## How to complete this task
In the data below, the answer is the run of lines from the line containing "surface energy: 1.34 J/m2" through the line containing "Ti₆Al₂PN [C2/m]", both included; print it exactly and nothing else.

## Entries provided
DFT results

(11-20) Pt₃Cu surface [R-3m], 6.8 Å film
functional: optPBE-vdW
work function: 5.08 eV

Nb₄AlC₃ MAX phase, tin substituting for aluminum, 25% Sn
functional: DFT-LDA
density of states within about 0.4 eV of the Fermi level: 0.341 states/eV per atom

CaZnAsCl [R-3m]
functional: rVV10
mean electron mass: 0.12 m_e

Cd₂HgTe₃ [Imm2]
functional: DFT (r2SCAN)
volume: 35.3 Å³/atom

CaZnTeO5 [C2/c], (010) surface, 9.2 Å film
functional: PBEsol+U
remark: doubtful: it includes the strain energy of another functional's geometry
surface energy: 1.76 J/m2

Y6Ru8BiSb [P2/m]
functional: DFT (PBEsol)
density of states within about 0.4 eV of the Fermi level: 0.626 states/eV per atom
energy of mixing from Y3Ru4Sb and Y3Ru4Bi in the R-3m structure: 0.143 meV/atom

Sr3HfFe2O9 [P-3m1], neutral Sr vacancy (site 2 of 2), 45-atom cell
functional: r2SCAN+rVV10
net spin moment of the cell: 22 μB
largest spin moment on one atom: 3.638 μB

La5PSe4 [I4/mmm], (110) surface, 9.0 Å film
functional: r2SCAN+rVV10
density of states within about 0.2 eV of the Fermi level: 0.429 states/eV per atom

VSiSb [P4/nmm], (100) surface, 8.8 Å film
functional: r2SCAN+rVV10
density of states within about 0.2 eV of the Fermi level: 0.434 states/eV per atom
spin polarisation near the Fermi level: -45.66 %
largest spin moment on one atom: 1.740 μB

orthorhombic ZnSiN₂, tantalum substituting for zinc, 1 in 8
functional: DFT (PBEsol)
remark: doubtful
substitution energy: 3.78 eV

ZnGa₂SnN₄ [Pmm2], neutral nitrogen interstitial, 32-atom cell, from the pure elements
functional: optB88-vdW
remark: doubtful: it includes the strain energy of another functional's geometry
defect formation energy: 3.66 eV

Ti6Al2N [Fm-3m], neutral Ti vacancy, 36-atom cell
functional: r2SCAN+D3(BJ)-ATM
density of states within about 0.4 eV of the Fermi level: 0.944 states/eV per atom

Sr3Pt4Ga7 [P-1]
functional: HSE03
density of states within about 0.4 eV of the Fermi level: 0.365 states/eV per atom

Sc₅Se₄S [Immm]
functional: PET-MAD-S 1.6 (machine-learned potential)
bulk modulus: 90 GPa

Hf6ZrTi2 [P6/mmm]
functional: HSEsol
calculated band gap: 0.00 eV

Hf2Nb2CN3 [P2/m]
functional: DFT (r2SCAN)
density of states within about 0.4 eV of the Fermi level: 0.363 states/eV per atom

ZrSn₂PtSe₈ [C2], ultrathin sheet, 2 layers
functional: DFT (r2SCAN)
hole mass (harmonic mean over directions): 0.645 m_e

(11-20) Mg₄Pt₂GaGe surface [P-6m2], 10.9 Å film
functional: r2SCAN+rVV10
surface energy: 1.34 J/m2

Sc5In2AlN8 [C222], neutral Sc vacancy (site 1 of 4), 48-atom cell
functional: DFT-LDA
remark: doubtful
net spin moment of the cell: 0.000 μB
largest spin moment on one atom: 0.000 μB

Ti₆Al₂PN [C2/m]
functional: SevenNet-0 (machine-learned potential)
bulk modulus: 117 GPa

Ti₂B [C2/m]
functional: DFT (PBEsol)
bulk modulus: 160 GPa

Sr₂ZnAsSb [Cmc2₁]
functional: DFT (PBEsol)
volume: 29.1 Å³/atom

A15 V₃Pd [Pm-3n], niobium substituting for palladium, 1 in 8
functional: r2SCAN+SOC
substitution energy: 0.57 eV

TiSn2S2Se4 [C2/m], sheet, 2 layers
functional: HSE06+D3
ionization energy: 6.19 eV

Be₆NiO₈ [Fm-3m]
functional: AK13
mean electronic relative permittivity: 4.232
long-wavelength refractive index (mean over directions): 2.057
birefringence (extraordinary less ordinary index): 0.000

(110) MgAg₂Zn surface [Fm-3m], 11.3 Å film
functional: BLYP
work function: 3.93 eV

Y₄GaTeSe₂ [P2/m], neutral gallium-on-tellurium antisite, 32-atom cell
functional: r2SCAN+SOC
density of states within about 0.4 eV of the Fermi level: 0.342 states/eV per atom

Li₂CaHfF₈ [I-4]
functional: hybrid DFT (HSE06)
lattice constant a: 5.116 Å
lattice constant c: 10.55 Å
observed: a = 5.106, c = 10.525 Å (diffraction)

Heusler Co₂MnGa
functional: DFT (PBEsol)
net moment: 1.02 μB/atom
observed: saturation moment per atom 1.012 μB (L21 full Heusler (Cu2MnAl type), magnetometry)

NaMgAsO₄ [I-4], germanium substituting for arsenic, 1 in 5
functional: MVS
net spin moment of the cell: 1.003 μB
largest spin moment on one atom: 0.205 μB

InGa6As3Sb4 [Imm2]
functional: DFT (r2SCAN)
lattice constant a: 4.241 Å
lattice constant b: 4.243 Å
lattice constant c: 41.95 Å

InGaZnO₄ [R3m], gold substituting for zinc, 1 in 4
functional: hybrid DFT (HSE06)
calculated widest gap near the Fermi level: 1.533 eV
calculated gap between filled and empty levels: 1.533 eV
net spin moment of the cell: 1 μB
largest spin moment on one atom: 0.532 μB
observed: undoped InGaZnO4 (phase not stated): band gap 3.4 eV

## Task result
surface energy: 1.34 J/m2

Sc5In2AlN8 [C222], neutral Sc vacancy (site 1 of 4), 48-atom cell
functional: DFT-LDA
remark: doubtful
net spin moment of the cell: 0.000 μB
largest spin moment on one atom: 0.000 μB

Ti₆Al₂PN [C2/m]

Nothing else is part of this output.